## Problem description
The result must match the data exactly, line for line.

## Data excerpt
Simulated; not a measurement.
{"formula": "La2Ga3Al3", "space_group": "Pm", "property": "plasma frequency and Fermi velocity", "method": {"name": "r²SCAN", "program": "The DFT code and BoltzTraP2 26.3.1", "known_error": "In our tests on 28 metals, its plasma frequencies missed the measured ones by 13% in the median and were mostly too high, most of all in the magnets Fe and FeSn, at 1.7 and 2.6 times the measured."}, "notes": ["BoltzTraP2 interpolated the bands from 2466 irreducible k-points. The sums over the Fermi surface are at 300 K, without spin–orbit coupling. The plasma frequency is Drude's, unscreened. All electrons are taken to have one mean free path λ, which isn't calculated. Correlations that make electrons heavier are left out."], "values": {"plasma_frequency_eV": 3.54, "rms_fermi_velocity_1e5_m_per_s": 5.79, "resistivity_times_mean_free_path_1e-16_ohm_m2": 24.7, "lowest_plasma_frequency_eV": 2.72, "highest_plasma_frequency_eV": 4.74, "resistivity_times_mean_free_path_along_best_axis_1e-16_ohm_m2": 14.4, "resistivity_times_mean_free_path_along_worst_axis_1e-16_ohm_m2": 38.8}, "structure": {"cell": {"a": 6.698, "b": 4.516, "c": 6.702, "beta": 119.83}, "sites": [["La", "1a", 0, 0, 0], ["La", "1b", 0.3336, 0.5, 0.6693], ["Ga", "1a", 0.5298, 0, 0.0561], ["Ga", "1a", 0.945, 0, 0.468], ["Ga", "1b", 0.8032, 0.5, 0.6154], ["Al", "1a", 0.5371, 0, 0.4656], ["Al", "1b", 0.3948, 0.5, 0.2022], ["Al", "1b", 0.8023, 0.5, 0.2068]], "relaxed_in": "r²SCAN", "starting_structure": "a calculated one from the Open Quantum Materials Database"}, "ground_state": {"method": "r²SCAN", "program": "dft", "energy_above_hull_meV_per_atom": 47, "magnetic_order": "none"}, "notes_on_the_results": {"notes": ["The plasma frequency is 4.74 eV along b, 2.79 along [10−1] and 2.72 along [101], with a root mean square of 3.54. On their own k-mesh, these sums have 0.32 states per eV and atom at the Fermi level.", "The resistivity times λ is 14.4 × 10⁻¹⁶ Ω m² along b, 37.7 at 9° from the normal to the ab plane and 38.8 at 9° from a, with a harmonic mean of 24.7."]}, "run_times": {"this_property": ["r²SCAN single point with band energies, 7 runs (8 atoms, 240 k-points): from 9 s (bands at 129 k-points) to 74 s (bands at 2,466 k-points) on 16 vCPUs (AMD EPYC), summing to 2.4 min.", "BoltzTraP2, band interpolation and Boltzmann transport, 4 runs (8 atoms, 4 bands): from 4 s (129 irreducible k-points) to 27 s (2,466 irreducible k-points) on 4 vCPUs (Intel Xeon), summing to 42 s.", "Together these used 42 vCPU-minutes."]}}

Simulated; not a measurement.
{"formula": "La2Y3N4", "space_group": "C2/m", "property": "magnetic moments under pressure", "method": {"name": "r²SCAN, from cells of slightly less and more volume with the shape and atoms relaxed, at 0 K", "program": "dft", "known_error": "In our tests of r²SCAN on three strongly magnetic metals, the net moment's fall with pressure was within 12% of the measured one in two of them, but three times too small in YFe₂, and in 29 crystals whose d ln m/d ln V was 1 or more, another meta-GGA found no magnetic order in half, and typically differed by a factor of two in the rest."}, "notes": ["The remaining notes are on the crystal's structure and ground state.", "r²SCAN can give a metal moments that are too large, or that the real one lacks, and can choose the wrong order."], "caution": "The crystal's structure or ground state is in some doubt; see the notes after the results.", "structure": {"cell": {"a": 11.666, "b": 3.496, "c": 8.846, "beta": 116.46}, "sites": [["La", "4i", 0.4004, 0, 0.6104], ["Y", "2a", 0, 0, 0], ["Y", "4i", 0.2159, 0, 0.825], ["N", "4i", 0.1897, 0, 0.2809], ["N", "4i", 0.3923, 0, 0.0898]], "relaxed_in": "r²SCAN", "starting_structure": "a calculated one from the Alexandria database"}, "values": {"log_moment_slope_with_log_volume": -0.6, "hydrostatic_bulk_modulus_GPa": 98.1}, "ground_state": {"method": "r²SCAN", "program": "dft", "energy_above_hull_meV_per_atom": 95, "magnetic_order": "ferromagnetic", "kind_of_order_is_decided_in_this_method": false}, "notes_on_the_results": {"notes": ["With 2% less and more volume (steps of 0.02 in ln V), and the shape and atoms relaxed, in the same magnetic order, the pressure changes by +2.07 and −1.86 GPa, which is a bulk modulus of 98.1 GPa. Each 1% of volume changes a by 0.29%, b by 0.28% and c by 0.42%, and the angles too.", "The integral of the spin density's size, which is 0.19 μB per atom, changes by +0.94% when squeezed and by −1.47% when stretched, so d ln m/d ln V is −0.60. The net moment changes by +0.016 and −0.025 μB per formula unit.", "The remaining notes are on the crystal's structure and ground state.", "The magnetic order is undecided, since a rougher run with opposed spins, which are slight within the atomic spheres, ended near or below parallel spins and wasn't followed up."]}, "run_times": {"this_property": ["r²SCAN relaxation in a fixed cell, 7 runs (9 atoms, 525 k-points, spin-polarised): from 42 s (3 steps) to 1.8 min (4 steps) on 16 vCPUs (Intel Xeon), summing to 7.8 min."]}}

## Solution to this problem
Simulated; not a measurement.
{"formula": "La2Ga3Al3", "space_group": "Pm", "property": "plasma frequency and Fermi velocity", "method": {"name": "r²SCAN", "program": "The DFT code and BoltzTraP2 26.3.1", "known_error": "In our tests on 28 metals, its plasma frequencies missed the measured ones by 13% in the median and were mostly too high, most of all in the magnets Fe and FeSn, at 1.7 and 2.6 times the measured."}, "notes": ["BoltzTraP2 interpolated the bands from 2466 irreducible k-points. The sums over the Fermi surface are at 300 K, without spin–orbit coupling. The plasma frequency is Drude's, unscreened. All electrons are taken to have one mean free path λ, which isn't calculated. Correlations that make electrons heavier are left out."], "values": {"plasma_frequency_eV": 3.54, "rms_fermi_velocity_1e5_m_per_s": 5.79, "resistivity_times_mean_free_path_1e-16_ohm_m2": 24.7, "lowest_plasma_frequency_eV": 2.72, "highest_plasma_frequency_eV": 4.74, "resistivity_times_mean_free_path_along_best_axis_1e-16_ohm_m2": 14.4, "resistivity_times_mean_free_path_along_worst_axis_1e-16_ohm_m2": 38.8}, "structure": {"cell": {"a": 6.698, "b": 4.516, "c": 6.702, "beta": 119.83}, "sites": [["La", "1a", 0, 0, 0], ["La", "1b", 0.3336, 0.5, 0.6693], ["Ga", "1a", 0.5298, 0, 0.0561], ["Ga", "1a", 0.945, 0, 0.468], ["Ga", "1b", 0.8032, 0.5, 0.6154], ["Al", "1a", 0.5371, 0, 0.4656], ["Al", "1b", 0.3948, 0.5, 0.2022], ["Al", "1b", 0.8023, 0.5, 0.2068]], "relaxed_in": "r²SCAN", "starting_structure": "a calculated one from the Open Quantum Materials Database"}, "ground_state": {"method": "r²SCAN", "program": "dft", "energy_above_hull_meV_per_atom": 47, "magnetic_order": "none"}, "notes_on_the_results": {"notes": ["The plasma frequency is 4.74 eV along b, 2.79 along [10−1] and 2.72 along [101], with a root mean square of 3.54. On their own k-mesh, these sums have 0.32 states per eV and atom at the Fermi level.", "The resistivity times λ is 14.4 × 10⁻¹⁶ Ω m² along b, 37.7 at 9° from the normal to the ab plane and 38.8 at 9° from a, with a harmonic mean of 24.7."]}, "run_times": {"this_property": ["r²SCAN single point with band energies, 7 runs (8 atoms, 240 k-points): from 9 s (bands at 129 k-points) to 74 s (bands at 2,466 k-points) on 16 vCPUs (AMD EPYC), summing to 2.4 min.", "BoltzTraP2, band interpolation and Boltzmann transport, 4 runs (8 atoms, 4 bands): from 4 s (129 irreducible k-points) to 27 s (2,466 irreducible k-points) on 4 vCPUs (Intel Xeon), summing to 42 s.", "Together these used 42 vCPU-minutes."]}}

Simulated; not a measurement.
{"formula": "La2Y3N4", "space_group": "C2/m", "property": "magnetic moments under pressure", "method": {"name": "r²SCAN, from cells of slightly less and more volume with the shape and atoms relaxed, at 0 K", "program": "dft", "known_error": "In our tests of r²SCAN on three strongly magnetic metals, the net moment's fall with pressure was within 12% of the measured one in two of them, but three times too small in YFe₂, and in 29 crystals whose d ln m/d ln V was 1 or more, another meta-GGA found no magnetic order in half, and typically differed by a factor of two in the rest."}, "notes": ["The remaining notes are on the crystal's structure and ground state.", "r²SCAN can give a metal moments that are too large, or that the real one lacks, and can choose the wrong order."], "caution": "The crystal's structure or ground state is in some doubt; see the notes after the results.", "structure": {"cell": {"a": 11.666, "b": 3.496, "c": 8.846, "beta": 116.46}, "sites": [["La", "4i", 0.4004, 0, 0.6104], ["Y", "2a", 0, 0, 0], ["Y", "4i", 0.2159, 0, 0.825], ["N", "4i", 0.1897, 0, 0.2809], ["N", "4i", 0.3923, 0, 0.0898]], "relaxed_in": "r²SCAN", "starting_structure": "a calculated one from the Alexandria database"}, "values": {"log_moment_slope_with_log_volume": -0.6, "hydrostatic_bulk_modulus_GPa": 98.1}, "ground_state": {"method": "r²SCAN", "program": "dft", "energy_above_hull_meV_per_atom": 95, "magnetic_order": "ferromagnetic", "kind_of_order_is_decided_in_this_method": false}, "notes_on_the_results": {"notes": ["With 2% less and more volume (steps of 0.02 in ln V), and the shape and atoms relaxed, in the same magnetic order, the pressure changes by +2.07 and −1.86 GPa, which is a bulk modulus of 98.1 GPa. Each 1% of volume changes a by 0.29%, b by 0.28% and c by 0.42%, and the angles too.", "The integral of the spin density's size, which is 0.19 μB per atom, changes by +0.94% when squeezed and by −1.47% when stretched, so d ln m/d ln V is −0.60. The net moment changes by +0.016 and −0.025 μB per formula unit.", "The remaining notes are on the crystal's structure and ground state.", "The magnetic order is undecided, since a rougher run with opposed spins, which are slight within the atomic spheres, ended near or below parallel spins and wasn't followed up."]}, "run_times": {"this_property": ["r²SCAN relaxation in a fixed cell, 7 runs (9 atoms, 525 k-points, spin-polarised): from 42 s (3 steps) to 1.8 min (4 steps) on 16 vCPUs (Intel Xeon), summing to 7.8 min."]}}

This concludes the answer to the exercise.